When I recently created a blog with my stories I reread them. And a thought emerged. I had always thought of “PD” in terms of the first person narrator — it’s from his perspective that we follow what happens to Boy Stanton. But, if the events were told from Boy’s point-of-view — as he experienced them — it could be a movie. One starring a young Robert Redford (he was young at the time it first appeared).

You can read “The Perfect Daiquiri,” in its pristine form, at Eleven Stories. Leave a comment — it matters to writers to know that their work is read and, hopefully, appreciated.

3 comments:

Anonymous said...

I HAVE read The Perfect Daiquiri on Eleven Stories and loved it. I am dumbfounded about what happened with its poorly handled printing.

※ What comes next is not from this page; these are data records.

DFT results

Calculations on tetragonal barium strontium lead oxide Ba3Sr3Pb2O2 in No. 115 with DFT (PBE) yield a formation energy of -1.39 eV per atom.
With r2SCAN meta-GGA, we obtain for orthorhombic tin silicide SnSi3 in No. 51 (remark: doubtful: it includes the strain energy of another functional's geometry) a formation energy of 0.11 eV per atom.
With SevenNet-0 (machine-learned potential), we obtain for berlinite AlPO4 in P3121 a formation energy of -2.70 eV per atom. Experiment gives it a formation enthalpy of -1733.4 kJ/mol (berlinite, 298.15 K).
With PET-OMAD-S (machine-learned potential), we obtain for monoclinic Ga2PN in No. 12 a formation energy of -0.21 eV per atom.
With PBE+D3(BJ), we obtain for VPtSSe3 in Pm a formation energy of -0.52 eV per atom.
Calculations on monoclinic InGa2Al3As5P in No. 8 with DFT (PBEsol) yield a formation energy of -0.35 eV per atom.
With DFT (PBEsol), we obtain for wurtzite-derived ZnSiN2 a formation energy of -0.93 eV per atom.
Calculations on rhombohedral scandium indium aluminum oxide ScInAl2O6 in No. 146 with vdW-DF-cx yield a formation energy of -2.94 eV per atom.
With DFT (PBEsol), we obtain for tetragonal tungsten iridium oxide WIrO4 in No. 113 a formation energy of -1.39 eV per atom.
Calculations on Pb3Sn2S4Se in R3m with DFT (PBE) yield a formation energy of -0.49 eV per atom.
Calculations on spinel Co2CuS4 with DFT (PBEsol) yield a formation energy of -0.53 eV per atom.
Calculations on cubic Na3SbS4 with PET-OMat-S (machine-learned potential) yield a formation energy of -0.77 eV per atom.
Calculations on K3AgH2N2 in R3m with r2SCAN meta-GGA (remark: doubtful: it includes the strain energy of another functional's geometry) yield a formation energy of 0.10 eV per atom.
With MACE-MPA-0 (machine-learned potential), we obtain for triclinic Sn3Si2GeO12 in No. 1 a formation energy of -2.02 eV per atom.
With DFT-LDA, we obtain for a sheet of Hf3Se5S in P31m (1 layer) (remark: doubtful: it includes the strain energy of another functional's geometry) a formation energy of -1.33 eV per atom.
With DFT (PBE), we obtain for Remeika phase La3Co4Sn13 (remark: doubtful: it includes the strain energy of another functional's geometry) a formation energy of -0.39 eV per atom.
With r2SCAN meta-GGA, we obtain for orthorhombic ruthenium tungsten oxide RuWO5 in No. 38 (remark: doubtful: it includes the strain energy of another functional's geometry) a formation energy of -1.70 eV per atom.
With DFT (PBEsol), we obtain for ZrTiSi2 in P21/m a formation energy of -0.91 eV per atom.
Calculations on orthorhombic calcium lead oxide Ca2PbO4 in No. 55 with DFT (PBE) yield a formation energy of -2.13 eV per atom.
With DFT (PBEsol), we obtain for monoclinic zinc indium gallium telluride Zn2InGa3Te8 in No. 5 a formation energy of -0.32 eV per atom.
With optB88-vdW, we obtain for monoclinic Bi3SbS2Te4 in No. 8 (remark: doubtful: it includes the strain energy of another functional's geometry) a formation energy of -0.28 eV per atom.
With DFT (PBE), we obtain for orthorhombic cesium vanadium chromium fluoride Cs3VCr2F12 in No. 38 (remark: doubtful: it includes the strain energy of another functional's geometry) a formation energy of -3.05 eV per atom.
With DFT (PBE), we obtain for AlGa2B3P6 in Cm a formation energy of -0.18 eV per atom.
With PET-OMat-S (machine-learned potential), we obtain for CdPb in P-6m2 a formation energy of 0.06 eV per atom.
Calculations on W2TiMoSi8 in P-1 with MACE-MPA-0 (machine-learned potential) yield a formation energy of -0.43 eV per atom.
Calculations on tetragonal Pb4Sn4S4Te3Se in No. 139 with PET-OMAD-S (machine-learned potential) yield a formation energy of -0.38 eV per atom.
Calculations on orthorhombic yttrium telluride YTe3 in No. 63 with PET-OMat-S (machine-learned potential) (remark: doubtful: it includes the strain energy of another functional's geometry) yield a formation energy of -0.91 eV per atom.
Calculations on defect chalcopyrite CdGa2Se4 with DFT-LDA yield a formation energy of -0.58 eV per atom.
With PBE+D3(BJ), we obtain for triclinic Hf2S2TeSe in No. 2 (remark: doubtful: it relaxed to a cell whose proportions differ from the given one's by over 8%) a formation energy of -1.38 eV per atom.
With PET-OMat-S (machine-learned potential), we obtain for hexagonal Ag-Cd compound Ag2Cd in No. 194 a formation energy of 0.04 eV per atom.
Calculations on orthorhombic mercury zinc telluride Hg2ZnTe3 in No. 44 with rSCAN (remark: doubtful: it includes the strain energy of another functional's geometry) yield a formation energy of -0.33 eV per atom.
Calculations on trigonal molybdenum aluminum silicide MoAlSi in No. 153 with DFT-LDA (remark: doubtful: it includes the strain energy of another functional's geometry) yield a formation energy of -0.45 eV per atom.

And the letter…. Yes, one wonders. If it was real, what a loss to have “lost” it. The story would have made a great movie and R.R. would have been perfectly cast.

Phillip Routh said...

The worst of the "mistakes" in the published version of "Daiquiri" was the small case Boy's name was frequently relegated to, as in "It was at this point that I started thinking about finding boy."
If this acccount has any value it has to do with how one must make the right moves to achieve success in the literary world. It's a subject of many of my essays and my novel, The Camellia City. Of course, the successes already know what I took too long to learn.

Anonymous said...

The change from “Boy” to “boy” is cringeworthy. How utterly frustrating it must have been to see that, to put it mildly.